■ Exercise text ■

==============================

API documentation
Replacer
Helper function, returns a list of tokens with (N)grams connected
Parameters:
Name | Type | Description | Default |
---|---|---|---|
sentence |
sentence in form of tokens with grams |
required | |
bigrams |
a mapper of (t1, t2) => t1_t2 |
required | |
window_size |
how many tokens to be considers: default 2 |
2
|
Returns:
Name | Type | Description |
---|---|---|
sentence |
SentenceType
|
sentence in form of tokens with (N)grams |
Usage:
from bigrams import replacer
bigrams = {("new", "york")}
in_sentence = ["this", "is", "new", "york", "baby", "again!"]
out_sentence = replacer(sentence=in_sentence,
bigrams=bigrams,
window_size=2,
)
assert out_sentence == ["this", "is", "new_york", "baby", "again!"]
Grams
Grams allows you to transform a list of tokens into a list of (N)grams tokens Arguments: threshold: how many times should tokens appears together to be connected as ngrams window_size: the N in (N)gram. how many words should be considered. defaults = 2 Usage:
from bigrams import Grams
in_sentences = [["this", "is", "new", "york", "baby", "again!"],
["new", "york", "and", "baby", "again!"],
]
g = Grams(window_size=2, threshold=2)
out_sentences = g.fit_transform(in_stences)
out_sentences

==============================

■ Problem to work on ■
According to the API documentation, what does the threshold argument of Grams specify?

==============================

First-principles data

DFT-PBEsol run on a 4-atom Mo cluster on monolayer WS2, unreacted with the surface (remark: the same calculation in r2SCAN+rVV10 missed its lab check; the flat form isn't level) finished: energy of the heaped or upright form less the flat-lying form = -0.71 eV
DFT-PBEsol run on a 3-atom Ag cluster on bare AlN(10-10), unreacted with the surface (remark: the same calculation in r2SCAN+rVV10 missed its lab check; the heaped form may be barely stable, or a saddle) finished: energy of the heaped or upright form less the flat-lying form = 0.85 eV
r²SCAN+rVV10 run on a 3-atom Al cluster on α-cristobalite SiO2(101) with 4.9 single silanols per nm², unreacted with the surface (remark: this method missed its lab check; may include a change of the surface itself; rests on an intact structure that is metastable against reacting with the surface) finished: energy of the heaped or upright form less the flat-lying form = -0.20 eV
r²SCAN+rVV10 run on a 4-atom Mn cluster on monolayer WSe2, unreacted with the surface (remark: this method missed its lab check) finished: energy of the heaped or upright form less the flat-lying form = -0.24 eV
rev-vdW-DF2 run on bismuth cluster (n = 3) on a bare monoclinic-phase HfO₂(-111) substrate, unreacted with the surface (remark: the same calculation in r2SCAN+rVV10 missed its lab check; the heaped form may be barely stable, or a saddle) finished: energy of the heaped or upright form less the flat-lying form = 1.22 eV
HSE06+D3(BJ)//r²SCAN+rVV10 run on 6-atom gold cluster supported on hydroxylated α-Al₂O₃(0001) bearing 15.3 bridging OH per square nanometre, unreacted with the surface (remark: the same calculation in r2SCAN+rVV10 missed its lab check; a larger cell may hold a lower, longer shape; the flat form isn't level) finished: energy of the heaped or upright form less the flat-lying form = 0.25 eV
RPBE run on 5-atom Cu cluster on bare distorted cubic TaN(100), unreacted with the surface (remark: the same calculation in r2SCAN+rVV10 missed its lab check; a soft, vacancy-free slab, unlike the real crystal; the flat form isn't level) finished: energy of the heaped or upright form less the flat-lying form = 0.26 eV
rev-vdW-DF2 run on Ru6 adsorbed on clean wurtzite ZnO(10-10), unreacted with the surface (remark: the same calculation in r2SCAN+rVV10 missed its lab check; the flat form isn't level) finished: energy of the heaped or upright form less the flat-lying form = -0.77 eV
DFT-PBEsol run on a 6-atom Rh cluster on bare ZrN(100), unreacted with the surface (remark: the same calculation in r2SCAN+rVV10 missed its lab check) finished: energy of the heaped or upright form less the flat-lying form = -0.68 eV
RPBE run on 5-atom Mo nucleus on a Co(0001) substrate, unreacted with the surface (remark: the same calculation in r2SCAN+rVV10 missed its lab check; rests on an intact structure that is metastable against reacting with the surface) finished: energy of the heaped or upright form less the flat-lying form = 0.50 eV
RPBE run on Nb_6 on clean TiN(100), unreacted with the surface (remark: the same calculation in r2SCAN+rVV10 missed its lab check; a larger cell may hold a lower, longer shape; the program warned about an electronic state) finished: energy of the heaped or upright form less the flat-lying form = 1.37 eV
r²SCAN+rVV10 run on a 4-atom Ag cluster on Ti(0001), unreacted with the surface (remark: this method missed its lab check; a larger cell may hold a lower, longer shape; the slab's magnetism may be an artefact) finished: energy of the heaped or upright form less the flat-lying form = 1.12 eV
r²SCAN+rVV10 run on a 6-atom Ti cluster on Cu(100), unreacted with the surface (remark: this method missed its lab check; a larger cell may hold a lower, longer shape; rests on an intact structure that is metastable against reacting with the surface; its magnetic state differs between methods) finished: energy of the heaped or upright form less the flat-lying form = 0.48 eV
DFT-PBEsol run on a 6-atom Ti cluster on Al(111), unreacted with the surface (remark: the same calculation in r2SCAN+rVV10 missed its lab check; a larger cell may hold a lower, longer shape; rests on an intact structure that is metastable against reacting with the surface) finished: energy of the heaped or upright form less the flat-lying form = 0.54 eV
HSE06+D3(BJ)//r²SCAN+rVV10 run on a 6-atom Cu cluster on monolayer 1T-PtSe2, unreacted with the surface (remark: the same calculation in r2SCAN+rVV10 missed its lab check) finished: energy of the heaped or upright form less the flat-lying form = -0.01 eV
RPBE run on a 4-atom Co cluster on Pt(111), unreacted with the surface (remark: the same calculation in r2SCAN+rVV10 missed its lab check) finished: energy of the heaped or upright form less the flat-lying form = 0.60 eV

First-principles data

compound	symmetry	functional	remark	result
HgC4N2H4Cl2	C2/m	r2SCAN+rVV10	-	electron affinity (EA) of a single layer 3.79 eV; layer thickness z_max − z_min from atomic coordinates 3.81 angstrom; repeat distance per layer in the bulk 5.83 angstrom; d_min (interlayer, atom to atom) 2.65 angstrom
C2H3O7PU	#14	r2SCAN+rVV10	-	electron affinity (EA) of a single layer 4.58 eV; layer thickness z_max − z_min from atomic coordinates 9.03 angstrom; repeat distance per layer in the bulk 6.78 angstrom; d_min (interlayer, atom to atom) 1.59 angstrom
MnPSe3	#12	r2SCAN+rVV10	-	electron affinity (EA) of a single layer 4.09 eV; layer thickness z_max − z_min from atomic coordinates 3.40 angstrom; lattice strain on going from bulk to free-standing monolayer 0.0 %; repeat distance per layer in the bulk 6.76 angstrom; d_min (interlayer, atom to atom) 3.96 angstrom
F2O6P2Te	#147	r2SCAN+rVV10	-	electron affinity (EA) of a single layer 3.06 eV; layer thickness z_max − z_min from atomic coordinates 6.44 angstrom; lattice strain on going from bulk to free-standing monolayer -0.3 %; repeat distance per layer in the bulk 6.82 angstrom; d_min (interlayer, atom to atom) 2.98 angstrom
AtOY	#129	r2SCAN+rVV10	-	electron affinity (EA) of a single layer 2.54 eV; layer thickness z_max − z_min from atomic coordinates 6.15 angstrom; lattice strain on going from bulk to free-standing monolayer 0.0 %; repeat distance per layer in the bulk 9.48 angstrom; d_min (interlayer, atom to atom) 4.36 angstrom
Au2F8Pd	#12	r2SCAN+rVV10	-	electron affinity (EA) of a single layer 7.11 eV; layer thickness z_max − z_min from atomic coordinates 2.50 angstrom; repeat distance per layer in the bulk 3.68 angstrom; d_min (interlayer, atom to atom) 2.64 angstrom
GeO4SrTl2	#31	r2SCAN+rVV10	-	electron affinity (EA) of a single layer 2.27 eV; layer thickness z_max − z_min from atomic coordinates 5.39 angstrom; repeat distance per layer in the bulk 8.03 angstrom; d_min (interlayer, atom to atom) 3.75 angstrom
As	#166	r2SCAN+rVV10	-	electron affinity (EA) of a single layer 3.75 eV; layer thickness z_max − z_min from atomic coordinates 1.37 angstrom; lattice strain on going from bulk to free-standing monolayer -5.4 %; repeat distance per layer in the bulk 3.58 angstrom; d_min (interlayer, atom to atom) 3.17 angstrom
Cl3F10K3Sn5	#63	r2SCAN+rVV10	-	electron affinity (EA) of a single layer 2.02 eV; layer thickness z_max − z_min from atomic coordinates 7.41 angstrom; repeat distance per layer in the bulk 9.44 angstrom; d_min (interlayer, atom to atom) 3.60 angstrom
S6Ta2V	#8	r2SCAN+rVV10	-	electron affinity (EA) of a single layer 5.84 eV; layer thickness z_max − z_min from atomic coordinates 3.07 angstrom; lattice strain on going from bulk to free-standing monolayer 0.0 %; repeat distance per layer in the bulk 6.13 angstrom; d_min (interlayer, atom to atom) 3.58 angstrom
B2BaO6Pb2	#147	r2SCAN+rVV10	-	electron affinity (EA) of a single layer 1.07 eV; layer thickness z_max − z_min from atomic coordinates 5.97 angstrom; lattice strain on going from bulk to free-standing monolayer -0.2 %; repeat distance per layer in the bulk 8.52 angstrom; d_min (interlayer, atom to atom) 3.78 angstrom
Br8Pb3Sn	#166	r2SCAN+rVV10	-	electron affinity (EA) of a single layer 4.08 eV; layer thickness z_max − z_min from atomic coordinates 3.40 angstrom; lattice strain on going from bulk to free-standing monolayer -0.9 %; repeat distance per layer in the bulk 6.23 angstrom; d_min (interlayer, atom to atom) 3.86 angstrom
Cl8Ge2InNa	#2	r2SCAN+rVV10	-	electron affinity (EA) of a single layer 3.25 eV; layer thickness z_max − z_min from atomic coordinates 5.68 angstrom; repeat distance per layer in the bulk 6.80 angstrom; d_min (interlayer, atom to atom) 3.11 angstrom
PbI2	P-3m1	r2SCAN+rVV10	-	electron affinity (EA) of a single layer 3.67 eV; layer thickness z_max − z_min from atomic coordinates 3.77 angstrom; lattice strain on going from bulk to free-standing monolayer 0.0 %; repeat distance per layer in the bulk 7.05 angstrom; d_min (interlayer, atom to atom) 4.21 angstrom
Pr(NH2SO3)3·2H2O	#2	r2SCAN+rVV10	4f levels left out	electron affinity (EA) of a single layer 1.28 eV; layer thickness z_max − z_min from atomic coordinates 7.66 angstrom; repeat distance per layer in the bulk 7.89 angstrom; d_min (interlayer, atom to atom) 1.83 angstrom
Cr2XeF10	P-1	r2SCAN+U+rVV10	-	electron affinity (EA) of a single layer 7.05 eV; monolayer total magnetic moment 2 μB per formula unit; layer thickness z_max − z_min from atomic coordinates 7.32 angstrom; repeat distance per layer in the bulk 8.26 angstrom; d_min (interlayer, atom to atom) 2.74 angstrom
- bare W(110), reaction HfCl4 → HfCl3* + Cl* at a full inhibitor layer of 1-hexyne (bound by BuCCH → C6H9* + ½ H2; 5.4 per nm²), 1.48 nm² cell, gas at 10 Pa: transition-state theory on optB88-vdW//r2SCAN+rVV10 (remark: not checked against measurements; from a constrained structure, not a true saddle; other bonds change too; the inhibitors move aside, over an unknown barrier; the product can fall back, so it assumes a further step that takes 1 s; the top may be a constrained point on the way into the layer; with estimated vibrations) log10(net TOF / s⁻¹) at 150 °C, without competing reactions -31.9, log10(net TOF / s⁻¹) at 250 °C, without competing reactions -28.5, log10(net TOF / s⁻¹) at 350 °C, without competing reactions -26.1
- amorphous Si₃N₄ with surface densities of 4.3 NH₂ and 4.3 NH per nm², reaction [C2H3O2]* + Ru(dmbd)(CO)3 → [C2H3O2]Ru(dmbd)(CO)2* + CO (Ru(dmbd)(CO)3 = tricarbonyl(2,3-dimethylbutadiene)ruthenium) at a full inhibitor layer of acetic acid (bound by AcOH + NH2* → C2H3O2* + NH3; 4.3 per nm²), less one molecule per cell,, lateral cell area 1.16 nm², under 10 Pa of gas: transition-state theory on optB88-vdW//r2SCAN+rVV10 (remark: not checked against measurements; an unconfirmed saddle; its edge-sharing tetrahedra may be unusually reactive; one patch of a glass that a learned potential made; the slab has a lower form; with estimated vibrations) log10(net TOF / s⁻¹) at 150 °C, without competing reactions -13.4, log10(net TOF / s⁻¹) at 250 °C, without competing reactions -11.4, log10(net TOF / s⁻¹) at 350 °C, without competing reactions -10.1
- Cl-covered α-cristobalite SiO₂(101) (Cl coverage 4.9 nm⁻²), reaction BuSH → SBu* + H* (by S-H scission, opening one of the surface's Si-O bonds; BuSH = butanethiol), lateral cell area 1.63 nm², under 10 Pa of gas: transition-state theory on r2SCAN+rVV10 (remark: this method missed its lab check on sticking probabilities; a lower path may exist; the product can fall back, so it assumes a further step that takes 1 s; with estimated vibrations) log10(net TOF / s⁻¹) at 150 °C, without competing reactions -26.3, log10(net TOF / s⁻¹) at 250 °C, without competing reactions -24.0, log10(net TOF / s⁻¹) at 350 °C, without competing reactions -22.5, log10(net TOF / s⁻¹) at 450 °C, without competing reactions -21.3
- bare Ru(0001), reaction AlMe3 → AlMe2* + Me* (AlMe3 = trimethylaluminium) at a full inhibitor layer of (dimethylamino)trimethylsilane (bound by SiMe3(NMe2) → SiC5H14N* + ½ H2; 1.9 per nm²), 1.57 nm² cell, gas at 10 Pa: transition-state theory on optB88-vdW//r2SCAN+rVV10 (remark: not checked against measurements; from a constrained structure, not a true saddle; other bonds change too; the inhibitors move aside, over an unknown barrier; the product can fall back, so it assumes a further step that takes 1 s; the top may be a constrained point on the way into the layer; with estimated vibrations) log10(net TOF / s⁻¹) at 150 °C, without competing reactions 3.3, log10(net TOF / s⁻¹) at 250 °C, without competing reactions 0.0, log10(net TOF / s⁻¹) at 350 °C, without competing reactions -2.3
- pristine Cu(111), reaction Hf(OiPr)4 → C12H27HfO4* + H* (by C-H scission; Hf(OiPr)4 = tetraisopropoxohafnium) at a full inhibitor layer of acetylacetone (enol) (bound by Hacac → C5H7O2* + ½ H2; 2.7 per nm²), lateral cell area 1.48 nm², under 10 Pa of gas: transition-state theory on rev-vdW-DF2//r2SCAN+rVV10 (remark: not checked against measurements; a product has no bond to the surface, and might desorb; an unconfirmed saddle; the inhibitors move aside, over an unknown barrier; with estimated vibrations) log10(net TOF / s⁻¹) at 150 °C, without competing reactions -6.7, log10(net TOF / s⁻¹) at 250 °C, without competing reactions -6.2, log10(net TOF / s⁻¹) at 350 °C, without competing reactions -5.8
- amorphous HfO2 with 6.7 OH per nm², reaction O-H* + HfCp(NMe2)3 → O-Hf(C5H5)(NMe2)2* + HNMe2 (HfCp(NMe2)3 = (cyclopentadienyl)tris(dimethylamido)hafnium) at a full inhibitor layer of isopropanol (bound by iPrOH + OH* → C3H7O* + H2O; 5.0 per nm²), less one molecule per cell,, 1.19 nm² cell, gas at 10 Pa: transition-state theory on r2SCAN+rVV10 (remark: not checked against measurements; from a constrained structure, not a true saddle; one patch of a glass that a learned potential made; the final products' energy is unknown; with estimated vibrations) log10(net TOF / s⁻¹) at 150 °C, without competing reactions -49.9, log10(net TOF / s⁻¹) at 250 °C, without competing reactions -41.7, log10(net TOF / s⁻¹) at 350 °C, without competing reactions -36.2
- amorphous Al₂O₃ film surface with an areal OH density of 7.2/nm², reaction [CH3O3S]* + Mo(CO)6 → [CH3O3S]Mo(CO)5* + CO at a full inhibitor layer of methanesulfonic acid (bound by MeSO3H + OH* → CH3SO3* + H2O; 3.6 per nm²), lateral cell area 1.11 nm², under 10 Pa of gas: transition-state theory on rev-vdW-DF2//r2SCAN+rVV10 (remark: not checked against measurements; one patch of a glass that a learned potential made; the slab has a lower form; with estimated vibrations) log10(net TOF / s⁻¹) at 150 °C, without competing reactions -12.1, log10(net TOF / s⁻¹) at 250 °C, without competing reactions -9.6, log10(net TOF / s⁻¹) at 350 °C, without competing reactions -7.9
- pristine Mo(110), reaction MoO2Cl2 → MoO2Cl* + Cl* at a full inhibitor layer of C6H6 (bound by C6H6 → C6H5* + ½ H2; 2.6 per nm²), lateral cell area 1.54 nm², under 10 Pa of gas: transition-state theory on optB88-vdW//r2SCAN+rVV10 (remark: not checked against measurements; from a constrained structure, not a true saddle; the inhibitors move aside, over an unknown barrier; the rate leaves out the wait in a deeper state, so may be far too fast; the top may be a constrained point on the way into the layer; with estimated vibrations) log10(net TOF / s⁻¹) at 250 °C, without competing reactions 4.2, log10(net TOF / s⁻¹) at 400 °C, without competing reactions 4.1, log10(net TOF / s⁻¹) at 550 °C, without competing reactions 2.5
- amorphous TiO₂ film surface with an areal OH density of 4.1/nm², reaction O-[C6H11]* + MoO2Cl2 → O-MoOCl2(O[C6H11])* at a full inhibitor layer of 3-hexyne (bound by hexyne + H* → C6H11*; 2.7 per nm²), less one molecule per cell,, lateral cell area 1.46 nm², under 10 Pa of gas: transition-state theory on HSE06-D3(BJ)//r2SCAN+rVV10 (remark: not checked against measurements; one patch of a glass that a learned potential made; the product can fall back, so it assumes a further step that takes 1 s; with estimated vibrations) log10(net TOF / s⁻¹) at 250 °C, without competing reactions -5.7, log10(net TOF / s⁻¹) at 400 °C, without competing reactions -5.1, log10(net TOF / s⁻¹) at 550 °C, without competing reactions -6.6
- bare (100) face of TiN, reaction RuO4 → RuO3* + O* at a full inhibitor layer of 1,3-dimethylimidazol-2-ylidene (bound by IMe → C5H7N2* + ½ H2; 3.4 per nm²), lateral cell area 1.78 nm², under 10 Pa of gas: transition-state theory on rev-vdW-DF2//r2SCAN+rVV10 (remark: not checked against measurements; from a constrained structure, not a true saddle; its electronic state is in doubt; other bonds change too; with estimated vibrations) log10(net TOF / s⁻¹) at 150 °C, without competing reactions 4.3, log10(net TOF / s⁻¹) at 250 °C, without competing reactions 4.3, log10(net TOF / s⁻¹) at 350 °C, without competing reactions 4.2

==============================

■ Task response ■
How many times tokens should appear together to be connected as ngrams.